As to the third text, this was a mere ”confirmatory” text, which the Court found does not violate the TCPA at all as a substantive matter. (Not to quibble, but doesn’t the rule permitting confirmatory texts derives from the idea that initial consent is presumed to be broad enough to encompass a single text sent after a stop notification and where no initial consent was received the confirmatory text actually might violate the TCPA? Can this result also be justified on a holding that there’s a presumed consent to receive a confirmation/informational text anytime you interact with a shortcode? Hmmmm.) And since the text did not violate the law it cannot have caused Article III harm.

So there you go—you can get up to three consent-free texts in the Eleventh Circuit without consequence these days. Then again, after Glasser probably would have required dismissal on a substantive basis anyway.
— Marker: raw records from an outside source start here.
Surrogate-model predictions

diamond cubic Si, nearest-neighbour configuration of S occupying one Si site and one Mn atom in an interstitial position; ML-HSE06 (remark: shallow levels aren't counted); transition level above valence band (+2/+1) 0.12 eV
wurtzite ZnO (P63mc), Nb substituting for Zn beside an As_Zn substitution; surrogate HSE06 (remark: shallow levels aren't counted); transition level above valence band (+4/+3) 1.01 eV
α-Al2O3, substitutional Te on the O site next to As occupying one Al site; estimated HSE06; binding energy of the -3 complex 1.34 eV
HfZrO4 (Pc), Fe_Hf-W_Hf pair, an ordered alloy; ML-estimated HSE06 (remark: shallow levels aren't counted); -5/-6 level relative to the VBM 5.53 eV
wurtzite BeO, Br_i(+1); surrogate HSE06; migration barrier 1.24 eV
low quartz (SiO2), nearest-neighbor pair of P replacing an O atom and P replacing an O atom; surrogate HSE06 (remark: shallow levels aren't counted); -1/-2 thermodynamic level (from VBM) 5.74 eV
monoclinic ZrO2 (P21/c), Lu_Zr-Zr_O complex; ML-HSE06 (remark: shallow levels aren't counted); transition level below conduction band (-1/-2) 0.41 eV
beta-Ga2O3, Mo on Ga's site next to interstitial O; ML-HSE06 (remark: shallow levels aren't counted); ε(0/-1) referenced to the valence band edge 3.08 eV
zinc-blende ZnSe, Be atom at an interstitial site beside Mg replacing a Zn atom; ML-HSE06 (remark: shallow levels aren't counted); position of the +2/0 level above the VBM 2.04 eV
wurtzite AlN, B substituting for Al next to an extra, interstitial C atom; ML-predicted HSE06 (remark: shallow levels aren't counted); (+4/+2) level measured from the valence band maximum 0.61 eV
2H-MoS2 (P63/mmc), nearest-neighbour pair of Hf at a site normally held by Mo and a single Sc atom replacing Mo; ML-estimated HSE06; association energy for Hf_Mo(0) + Sc_Mo(-1) → Hf_Mo–Sc_Mo(-1) 0.22 eV
HfO2 (Pca21), first-neighbour pair formed by the Cu_i defect and Lu at a site normally held by Hf; ML-estimated HSE06; binding energy for Lu_Hf(-1) + Cu_i(-1) → Lu_Hf–Cu_i(-2) 0.15 eV
SiC, +1 state of substitutional Mo on the C sublattice diffusing with a C vacancy, 4H; ML-predicted r2SCAN; hopping barrier for long-range diffusion 4.78 eV
InGaZnO4 (P2/m), Co interstitial beside Nb on the In site, an ordered alloy; ML-HSE06; binding energy at E_F = the conduction band's bottom -0.54 eV
β-Si3N4, Si substituting for N paired with Ta at a Si site; ML-estimated HSE06 (remark: shallow levels aren't counted); energy of the -2/-4 transition below the conduction band bottom 0.2 eV
cuprite Cu2O, Li at an interstitial site with one B atom in place of a host Cu atom as its nearest neighbour; ML-predicted HSE06; binding energy, neutral complex from neutral partners 0.13 eV
zircon, ZrSiO4, interstitial N, q = +1; estimated r2SCAN; rate-limiting migration barrier 1.87 eV
diamond-cubic Ge (Fd-3m), nearest-neighbor pair of Sr at a Ge site and P at a Ge site; ML-predicted HSE06 (remark: shallow levels aren't counted); location of ε(+1/0) above the valence band edge 0.16 eV
quartz-type GeO2, Sr on the Ge sublattice paired with W on the Ge sublattice at nearest-neighbour distance; ML-predicted HSE06 (remark: shallow levels aren't counted); thermodynamic +1/0 level above the valence band 1.59 eV
TiO2, interstitially diffusing Co, q = +1, rutile; ML-predicted HSE06; migration barrier 0.73 eV
wurtzite GaN, first-neighbour pair formed by interstitial Fe and an extra Li atom between lattice sites; ML-predicted HSE06; binding energy of the neutral pair 0.25 eV
rock-salt MgO, interstitial Co atom in the +3 charge state; estimated r2SCAN; rate-limiting migration barrier 0.9 eV
2H-WSe2, vacant Se site next to a C interstitial; ML-predicted HSE06; charge-neutral pair binding energy 2.54 eV
CoSi2 (Fm-3m), vacancy-assisted Zn on Si sites (with V_Si), fluorite-type; ML-predicted r2SCAN; migration barrier 1.81 eV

Also, BONUS holding—for those of you playing along at home. The Plaintiff’s bar is now arguing that the TRACED Act ameliorates the holding of Salcedo because it specifically mentions text messages in imposing one of its reporting requirements on the FCC. This is a bad argument—TRACED does not modify the definition of “call” or otherwise impact the scope of the TCPA. It simply requires the FCC to report on certain instances of text misconduct, presumably so that Congress can consider adding texts to the statute later. In any event, the argument is quite popular with the Plaintiff’s bar—they’re usually more creative than this—but Fenwick rejects it outright:

Nothing in the cited language, which concerns the streamlining of information sharing with the Federal Communications Commission, clearly evinces a Congressional intent at odds with the Eleventh Circuit’s analysis in Salcedo.

Bingo.

Nice little case to keep in your back pocket TCPAWorld.